It's embarrassing seeing people who normally embrace tech advancement fighting against RTRT so hard.
Of course hardware that improves handling RTRT is too expensive. It's supposed to be. Remember when cell phones were new or SSDs?
RTRT kills the performance of my GPU. It's supposed to. It's for the future. It's not for past GPUs.
Nvidia is taking control of RTRT with RTX GPUs. They may try but they will fail. AMD already has a hardware solution for handling RTRT better with the upcoming PS5. Intel has a solution as well.
Developers are slow to embrace RTRT and some implementations are sloppy. Time takes time.
To me it looks like a good thing for gamers eventually but there are of course some rough spots right now.

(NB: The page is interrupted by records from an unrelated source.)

First-principles data

- GeNiZr₄ [I422]: GGA-PBEsol mean density of states in a window of roughly ±0.2 eV centred on E_F 1.133 states/eV per atom, Hill shear modulus 31.56 GPa, modulus of elasticity (Hill average) 87.32 GPa, elastic tensor component C11 180.5 GPa, elastic tensor component C12 99.76 GPa, elastic tensor component C13 114.4 GPa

Simulation summary

crystal & case & theory & remark & quadrupole coupling C_Q of ²H [MHz] & field-gradient asymmetry η \\
\hline
InGaZnO4 (amorphous, low density, 5.24 g/cm³) & H atom (neighbours Ga at 1.65 Å (which has 4 O), In at 1.96 Å (5 O); nearest O at 2.48 and 2.50 Å) at interstitial H (charge -1; as H on metal; nearest metals Ga at 1.6 Å, In at 2.0 Å, Ga at 2.9 Å, Ga at 3.1 Å and Ga at 3.1 Å) & HSE06 on r²SCAN geometries & such values missed their lab check, which had only other elements; a learned potential made the glass; usually not the lowest form at this charge & 0.082 & 0.12 \\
Within r2SCAN, Ga2Pd3Ba2 in No. 12 is found to have a partial DOS of Ba 5d states at EF per eV and Ba atom of 0.70, a partial DOS of Pd 4d states at EF per eV and Pd atom of 0.22, a partial DOS of Ga 4s states at EF per eV and Ga atom of 0.060 and a partial DOS of Ga 4p states at EF per eV and Ga atom of 0.69.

I can only speak for myself and to clarify, I do believe that RTRT belongs in future 3D render engines.
The major caveats, in my opinion, are that NVidia halfassed the implementation big time.
We know, that rendering with RTRT can deliver better illumination, shadow casting and reflections than any comparable rasterized renderer could, in some cases it even enhances other render technics, like e.g subsurface scattering or physically based rendered textures quite a bit.
But neither the current software does nor the current RTX hardware could.
Battlefield 5 / METRO Exodus had to tune every RTX effect back, to achieve fluid 60+ fps @ 1080p with the 2080ti / RTX TITAN.
Shadow of the Tomb Raider only implemented RTX shadows.
For RTRT to clearly up the ante compared to current rasterized rendering, you need the full suite:
Global illumination with a sufficient amount of sample rays and bounces to get proper lighting, shadows, and reflections at 60+ fps.
RTX, unfortunately, is not optimized enough to deliver that with the current RTX cards, especially since only the upper range of cards (2080, 2080SUPER, 2080 TI, RTX TITAN) could push the current RTX implementations at proper framerates and resolution.
Add to it, that it is an proprietary feature to Turing and the 20xx series received an extra bump in price over the last generations steadily rising prices.
You get really hard-pressed, to applaud Nvidia for their innovation here.
They delivered RTRT, yes, but at a mediocre level against traditional rasterized rendering with a steep price premium.
One can only hope that the somewhat bad impression Nvidia printed on RTRT in trying to corner the market with RTX, gets dispelled with the coming solutions from Intel and AMD.